After Brexit, the UK will no longer be allowed as a shareholder of the EIB unless an alternative arrangement is agreed during the withdrawal negotiations. This will be an interesting topic for discussion.

Currently, the UK is one of the four largest shareholders in the EIB and provides approximately 16% of the EIB’s capital. Capital in the EIB is used to fund infrastructure projects.

EIB investments in the UK economy came to €6.9 billion in 2016, making the country the 5th largest recipient of EIB loans last year. Infrastructure projects accounted for 47% of total investments, while environment claimed 36%. Innovation and support to smaller businesses in the UK claimed 14% and 3% respectively. Over the past five years (2012-2016) the EU bank has invested over €31.3 billion in the British economy.

http://www.eib.org/

The EIB financial report for 2016 shows reserves of €69,036,534 consisting of €21,699,135 paid up capital and a further €44,480,798 accumulated profits. This would imply the UK’s share would be worth €11,045,845 (or around €11.0 billion).

2016 Financial Report of the EIB

Other details from the financial report shows the bank has liabilities of around €470 billion – is the UK liable for 16% of this debt (around €75 billion) when it leaves the EU ? These debts were incurred by the Bank – do individual shareholders still bear responsibility after they divest their interest and end up effectively paying off the loans owed by somebody else under separate legal agreement ? If so, does this imply that the UK could have a claim to a share (16%) of future profits.
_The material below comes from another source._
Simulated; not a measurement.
{"formula": "HfTiAu2", "space_group": "P4mm", "property": "orbital make-up of the electronic states", "method": {"name": "r²SCAN, with Löwdin's projections of the states", "program": "our DFT code", "known_error": "In our tests on 61 crystals, our DFT code and VASP agreed within 0.05 eV on a centre and 1 point on a share nine times in ten, but another choice of orbitals often changes a share by 10 to 60% of itself, and typically moves a centre by 0.1 eV, or by 0.3 for an early metal's d and 0.7 for a metal's p."}, "notes": ["Our DFT code projects the states on free atoms' orbitals, made orthogonal by Löwdin's method, and our own script averages over energy, so counts and shares are approximate.", "A shell's centre is the mean energy of the middle 80% of its filled states, over all its element's atoms, and its marks are the means around their 10% and 90% points. Its count includes its share of the bonds, so a formally empty shell has one too.", "Energies are from the Fermi level, and states are counted down to −12 eV, or −17 for Hf 5d and Ti 3d. A shell may have gaps between its marks, so its centre is a mean and needn't be a level. Weight in a distant band can pull a mark far out, and the centre too.", "Densities of states are of both spins, and are converged to about 5%, except beside narrow peaks and in dips. Those at the Fermi level are averaged over about 0.1 eV, so beside a steep edge they take in its tail.", "The rest of the states lies in shells that aren't named, such as most elements' outer s, or in no orbital, as between the atoms. Most metals' empty p shells aren't projected on, so their neighbours' counts and shares take in part of that weight.", "These states are calculated without spin–orbit coupling, which would split Au 5d and Hf 5d."], "caution": "The crystal's structure or ground state is in some doubt; see the notes after the results.", "values": {"filled_shells": {"Hf 5d": {"electrons_per_atom": 3.1, "centre_eV": -2.19, "lower_mark_eV": -5.9, "upper_mark_eV": -0.5}, "Ti 3d": {"electrons_per_atom": 2.9, "centre_eV": -1.51, "lower_mark_eV": -5.1, "upper_mark_eV": -0.3}, "Au 5d": {"electrons_per_atom": 9.6, "centre_eV": -5.21, "lower_mark_eV": -6.5, "upper_mark_eV": -3.7}}, "states_at_the_fermi_level_per_eV_per_atom": 0.51, "mean_states_per_eV_per_atom_in_ranges_from_the_fermi_level": {"−1.5 to 0 eV": 0.83, "−0.3 to 0 eV": 0.52, "0 to 0.3 eV": 0.44, "0 to 1.5 eV": 0.7}, "shares_at_the_fermi_level_percent": {"Ti 3d": 38, "Hf 5d": 26, "Au 5d": 5, "the rest": 31}, "states_at_the_fermi_level_per_eV_per_atom_of_its_element": {"Hf 5d": 0.54, "Ti 3d": 0.78, "Au 5d": 0.05}}, "structure": {"cell": {"a": 3.423, "c": 6.181}, "sites": [["Hf", "1a", 0, 0, 0], ["Ti", "1b", 0.5, 0.5, 0.2857], ["Au", "1a", 0, 0, 0.4973], ["Au", "1b", 0.5, 0.5, 0.7627]], "relaxed_in": "r²SCAN", "starting_structure": "a calculated one from the Open Quantum Materials Database"}, "ground_state": {"method": "r²SCAN", "program": "our DFT code", "energy_above_hull_meV_per_atom": 14, "magnetic_order": "antiferromagnetic", "kind_of_order_is_decided_in_this_method": false}, "notes_on_the_results": {"notes": ["Within 1.5 eV of the Fermi level the density of states, per eV and atom and averaged over about 0.1 eV, is highest (1.36) at −0.80 eV. It stays above half of that from −1.53 to −0.53 eV, which reaches beyond those 1.5 eV. Within 1.5 eV of the Fermi level it is lowest (0.28) at +0.35 eV.", "The remaining notes are on the crystal's structure and ground state.", "The magnetic order is undecided, since the lowest states are too close to rank with confidence. Only some starts reach its moments, and DFT often gives such a metal moments that the real one lacks, so this one's may not be real."]}, "run_times": {"this_property": ["Our DFT code, r²SCAN single point with density of states (8 atoms, 8×8×8 k-mesh, 15×15×15 k-mesh for the density of states, spin-polarised): 57 s on 16 vCPUs (AMD EPYC)."]}}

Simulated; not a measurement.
{"film": "amorphous In₂O₃", "defect": "an oxygen vacancy", "series": "Oxygen vacancies in amorphous In₂O₃, from site to site", "method": "Plane-wave PAW DFT in our DFT code, at the one k-point (¼, ¼, ¼) and at the film's own fixed lattice. r²SCAN found the structures, with the middle of a smooth cutoff at 330 eV in the searches and then at 540 eV. HSE06, DD-PBE0 and HISS are single points at those structures, at 510 eV. DD-PBE0 has 1/ε∞ = 0.243 of exact exchange, by the film's calculated ε∞, and HISS is a double range-separated hybrid. An even number of electrons was relaxed without spin, and then tested for a lower magnetic state in r²SCAN, but in the hybrids only at saddles with a narrow gap. \"HSE06, relaxed\" is no single point, but has each structure converged again in HSE06. At each charge DFT relaxed starting structures about the site, and for a full shell that stayed there a learned potential proposed more. The lowest form at the site was taken, which needn't be the lowest in the cell. Where hops were searched, it then settled, step by step, into any lower minimum that it reaches, with its electrons kept, over less than 0.2 eV or before any hop, and values are for the settled form unless they say otherwise. A vacancy lies at that O site of the perfect film which is left over when all O are matched to those by the least movement, so it can move while trapped electrons stay on some of the same metals. An ionised one often settles at another site, and its main level then includes that move. Annealing, which wasn't done, would let an ionised one find lower sites and the glass close up further about it, and so raise its levels. A hop moves an O or H by over 1.5 Å to another site, or changes what an H is bonded to. It keeps any trapped electrons all the way, and in r²SCAN has a barrier back of at least 0.15 eV. Its barrier is r²SCAN's highest saddle over the start, with no zero-point energy or correction for images. Where it has several, another may be higher in a hybrid or with its zero-point energy, and so slower. Its end may fall further. A single hop may be undone, so these aren't the activation energies of diffusion. Climbing-image nudged elastic bands (NEBs) ran towards the likeliest neighbouring minima. A saddle was sought at each hump, and any that converged was relaxed down both sides, until saddles, or NEBs with no hump, joined the two ends. The lowest hops found are given, with each sort of end in turn. Rates are from harmonic transition-state theory with quantum modes, times Skodje and Truhlar's tunnelling factor for a parabolic barrier. A prefactor is the rate over exp(−barrier/kT), so it includes the zero-point energy, which the barrier leaves out. Every method's rate has r²SCAN's prefactor, in which any other mode within 15 cm⁻¹ of zero counts as 15. The modes are the whole cell's, at the lower cutoff. Structures and charges are r²SCAN's. In, Ga and Zn count as bonded to O within 2.65, 2.35 and 2.5 Å, and to H within 2.45, 2.2 and 2.25. A bond to O is broken or made if it passes that by 0.15 Å on both sides. Coordinates are in Å from the O, the vacant site, the H or the middle of two H.", "film's_making": "The film is modelled by 7 cubic, periodic and stoichiometric cells of 180 atoms, with no surface and no hydrogen of their own. A learned potential cooled each from a melt, at 30 K/ps from 1,900 to 700 K, at no pressure. Most compositions were cooled more slowly, but those like this one then tend to crystallise. 5 more of this film's cells were dropped for beginning to crystallise. r²SCAN relaxed the cells to zero pressure, though a cube keeps a shear stress of about 1 GPa, and aged them: it put a vacancy (neutral, and +2) or a proton at each O, or a hydride beside each metal atom, relaxed, undid that and relaxed again, and kept any form that was over 0.04 eV lower with no O–O or metal–metal bond. A wider search can still find lower ones. A sputtered or ALD film isn't made so, and its structure may differ.", "known_errors": "At 34 sites r²SCAN's search was repeated with twice the effort and another seed. Of their 50 lowest barriers, 37 stayed within 0.05 eV. The rest moved by a median of 24%, and three several-fold, mostly as the defect began in another form. At the full cutoff and with opposite finite differences, 12 hops' r²SCAN prefactors moved by 0.08 of a decade (root mean square; 20%), but the harmonic approximation itself wasn't tested. Converged again in cells eight times as large, in r²SCAN at the lower cutoff, 61 barriers moved by 0.10 eV (root mean square; 12% of their mean), and most where the defect rearranges the film widely. Nine more had saddles whose filled level lay over r²SCAN's conduction edge or within 0.3 eV of it, and at least four of those ionised. Even with their electrons kept at the defect, the nine fell by 25% on average (17% in HSE06 at those structures), and two by over 75%. At the same structures, 31 r²SCAN barriers differed in VASP by 0.05 eV (root mean square; 6%). Against the RPA at the same structures, 36 barriers of defects with H were on average 12% lower in r²SCAN, and 7 to 8% in HSE06 and DD-PBE0, while HISS's scattered by 12%. For 24 of bare vacancies, the root mean square difference was 5% in HSE06 and DD-PBE0, 10% in r²SCAN and 14% in HISS.", "lab_check": "We found no measured barrier or rate that is known to be this defect's, so these values are unchecked. Models of films' anneals and transistors' drift that were built on like calculations have missed their tests against measurements.", "cell": {"atoms": "In72 O108", "side_Å": 13.43, "film's_density_g/cm³": 6.77}, "site": "cell 5, site 128 (In4), an O that was chosen at random, apart from its cell's others", "charges": [{"charge": "+2", "start": {"vacant_O_site_in_the_perfect_film,_which_isn't_the_chosen_one": {"its_metals_(and_how_many_O_each_has)": "In at 2.06 Å (5 O), In at 2.12 Å (6 O), In at 2.35 Å (6 O)", "Bader_charge_e": -1.27, "electron's_potential_energy_over_the_mean_at_O_eV": 0.81}}, "search": "24 relaxations at neighbouring places, 44 NEBs and 49 saddles", "hops": [{"hop": "the vacancy moves", "saddles_on_the_way": 3, "film's_change": {"furthest_move": "O by 3.49 Å", "move_over_0.5_Å": "6 O and 3 In", "bonds_broken": "9 In–O", "bonds_made": "8 In–O"}, "saddle": {"its_unstable_mode_moves_most": "O", "moving_O's_metals": "In at 1.98 Å (5 O), In at 2.01 Å (5 O)", "atoms_within_3.5_Å_of_the_moving_O_xyz": "O 0.00 0.00 0.00; In -0.92 0.22 1.74; In 1.44 -1.08 -0.88; O 0.77 -0.16 -2.74; O -2.87 0.10 1.03; In -0.89 1.03 -2.86; O 1.21 -3.03 0.12; O -2.21 -0.56 -2.40; O 3.09 0.10 -1.43; In -3.19 -1.04 -0.65; O 0.35 0.37 3.46; O 3.24 -0.26 1.30", "imaginary_wavenumber_cm⁻¹": 67}, "end": {"metals_about_the_emptied_site": "In3"}, "end_over_the_start_eV": {"r²SCAN": 0.55, "HSE06": 0.37, "DD-PBE0": 0.38, "HISS": 0.14, "HSE06, relaxed": 0.41}, "barrier_eV": {"r²SCAN": 0.89, "HSE06": 0.72, "DD-PBE0": 0.73, "HISS": 0.54, "HSE06, relaxed": 0.77}, "barrier's_range_across_methods": {"eV": 0.36, "percent_of_their_mean": 49}, "zero-point_change_eV": 0.07, "rates": {"100 °C": {"prefactor_THz": 0.068, "log10_of_the_rate_per_second": {"r²SCAN": -1.2, "HSE06": 1.1, "DD-PBE0": 0.9, "HISS": 3.6, "HSE06, relaxed": 0.5}, "range_in_decades": 4.8}, "250 °C": {"prefactor_THz": 0.092, "log10_of_the_rate_per_second": {"r²SCAN": 2.4, "HSE06": 4.0, "DD-PBE0": 3.9, "HISS": 5.8, "HSE06, relaxed": 3.6}, "range_in_decades": 3.4}, "400 °C": {"prefactor_THz": 0.11, "log10_of_the_rate_per_second": {"r²SCAN": 4.3, "HSE06": 5.6, "DD-PBE0": 5.5, "HISS": 7.0, "HSE06, relaxed": 5.3}, "range_in_decades": 2.7}}}, {"hop": "the vacancy moves", "saddles_on_the_way": 2, "film's_change": {"furthest_move": "O by 2.31 Å", "move_over_0.5_Å": "8 O and 1 In", "bonds_broken": "6 In–O", "bonds_made": "4 In–O"}, "saddle": {"its_unstable_mode_moves_most": "O", "moving_O's_metals": "In at 1.98 Å (4 O), In at 2.05 Å (5 O)", "atoms_within_3.5_Å_of_the_moving_O_xyz": "O 0.00 0.00 0.00; In -0.93 -1.40 1.05; In 1.98 0.51 -0.08; O 1.20 2.36 -0.74; O -0.47 -0.09 -2.98; O 2.12 -0.06 2.16; O -2.69 -1.44 -0.07; In -2.29 -0.49 -1.99; O -2.28 1.61 -1.66; O 2.57 -0.08 -2.03; In -0.47 2.32 -2.31; O -1.07 -0.74 3.09; O 0.00 -3.12 1.45; In -1.76 1.26 2.68; O 0.72 -2.98 -1.61; In 1.23 -1.40 -2.96", "imaginary_wavenumber_cm⁻¹": 64}, "end": {"metals_about_the_emptied_site": "In4"}, "end_over_the_start_eV": {"r²SCAN": 0.61, "HSE06": 0.78, "DD-PBE0": 0.77, "HISS": 1.0, "HSE06, relaxed": 0.78}, "barrier_eV": {"r²SCAN": 0.94, "HSE06": 1.07, "DD-PBE0": 1.06, "HISS": 1.27, "HSE06, relaxed": 1.06}, "barrier's_range_across_methods": {"eV": 0.33, "percent_of_their_mean": 31}, "zero-point_change_eV": -0.05, "rates": {"100 °C": {"prefactor_THz": 84.0, "log10_of_the_rate_per_second": {"r²SCAN": 1.3, "HSE06": -0.6, "DD-PBE0": -0.4, "HISS": -3.2, "HSE06, relaxed": -0.4}, "range_in_decades": 4.5}, "250 °C": {"prefactor_THz": 73.0, "log10_of_the_rate_per_second": {"r²SCAN": 4.8, "HSE06": 3.5, "DD-PBE0": 3.6, "HISS": 1.6, "HSE06, relaxed": 3.6}, "range_in_decades": 3.2}, "400 °C": {"prefactor_THz": 68.0, "log10_of_the_rate_per_second": {"r²SCAN": 6.8, "HSE06": 5.8, "DD-PBE0": 5.9, "HISS": 4.3, "HSE06, relaxed": 5.9}, "range_in_decades": 2.5}}}, {"hop": "the vacancy moves", "saddles_on_the_way": 1, "film's_change": {"furthest_move": "O by 2.42 Å", "move_over_0.5_Å": "2 O and 2 In", "bonds_broken": "6 In–O", "bonds_made": "7 In–O"}, "saddle": {"its_unstable_mode_moves_most": "O", "moving_O's_metals": "In at 2.05 Å (5 O), In at 2.18 Å (5 O), In at 2.57 Å (6 O)", "atoms_within_3.5_Å_of_the_moving_O_xyz": "O 0.00 0.00 0.00; In -1.74 -0.05 -1.08; In -0.61 1.19 1.73; In -0.58 -1.96 1.57; O -2.43 -0.70 1.06; O 0.87 2.42 1.03; O 0.66 -0.48 2.69; In 2.22 1.66 -0.48; O 1.53 -2.50 1.12; O 3.14 -0.10 -0.15; In 1.03 -0.03 -3.01; O -1.05 -0.40 -3.06; In 2.65 -0.82 1.72", "imaginary_wavenumber_cm⁻¹": 122}, "end": {"metals_about_the_emptied_site": "In3"}, "end_over_the_start_eV": {"r²SCAN": 0.08, "HSE06": 0.12, "DD-PBE0": 0.11, "HISS": 0.14, "HSE06, relaxed": 0.12}, "barrier_eV": {"r²SCAN": 1.1, "HSE06": 1.4, "DD-PBE0": 1.38, "HISS": 1.78, "HSE06, relaxed": 1.41}, "barrier's_range_across_methods": {"eV": 0.69, "percent_of_their_mean": 49}, "zero-point_change_eV": -0.09, "rates": {"100 °C": {"prefactor_THz": 260.0, "log10_of_the_rate_per_second": {"r²SCAN": -0.4, "HSE06": -4.5, "DD-PBE0": -4.2, "HISS": -9.7, "HSE06, relaxed": -4.6}, "range_in_decades": 9.3}, "250 °C": {"prefactor_THz": 180.0, "log10_of_the_rate_per_second": {"r²SCAN": 3.7, "HSE06": 0.8, "DD-PBE0": 1.0, "HISS": -2.9, "HSE06, relaxed": 0.7}, "range_in_decades": 6.6}, "400 °C": {"prefactor_THz": 160.0, "log10_of_the_rate_per_second": {"r²SCAN": 6.0, "HSE06": 3.7, "DD-PBE0": 3.9, "HISS": 0.8, "HSE06, relaxed": 3.7}, "range_in_decades": 5.1}}}], "notes": ["It also shifts to and from a neighbouring place, over less than 0.2 eV and with too low a barrier back to count as a hop."]}], "note_on_the_runs": "A run of rough relaxations has up to four, with the time of all and the steps of the longest.", "run_times": ["rough r²SCAN relaxations of a search, in our DFT code, 10 runs (179 atoms): 292 to 506 s each on 8 vCPUs (AMD EPYC).", "rough r²SCAN bands, with their saddles and descents, in our DFT code, 44 runs (179 atoms): 233 to 1,765 s each on 8 vCPUs (AMD EPYC).", "r²SCAN saddle search and single point, in our DFT code, 3 runs (179 atoms): 363 to 412 s each on 8 vCPUs (AMD EPYC).", "single points in HSE06, DD-PBE0, HISS, with the search for lower states, in our DFT code, 6 runs (179 atoms): 37 to 59 s each on one H200.", "HSE06 saddle search and single point, in our DFT code, 3 runs (179 atoms): 35 to 47 s each on one H200.", "r²SCAN relaxation and single point, in our DFT code, 3 runs (179 atoms): 297 to 403 s each on 8 vCPUs (AMD EPYC).", "HSE06 relaxation and single point, in our DFT code, 3 runs (179 atoms): 20 to 24 s each on one H200.", "the whole cell's rough r²SCAN force constants, by finite differences, in our DFT code, 4 runs (179 atoms): 204 to 238 s each on one H200."]}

Elsewhere, recent reports show that funding received by the UK is slowing because of Brexit

https://www.thetimes.co.uk/article/brexit-eu-bank-cuts-off-cash-for-british-building-projects-s2qvc66z2
http://www.globalconstructionreview.com/news/european-investment-bank-stops-investment-britain-/
https://www.architectsjournal.co.uk/news/european-investment-bank-freezes-public-building-loans-due-to-brexit/10022730.article

The articles mention that since Article 50 was invoked, only 3 projects have had funding signed off and since June there have been no projects financed.

Of course, the UK remains a full member of the EU until a withdrawal agreement is reached or the time limit for talks expires.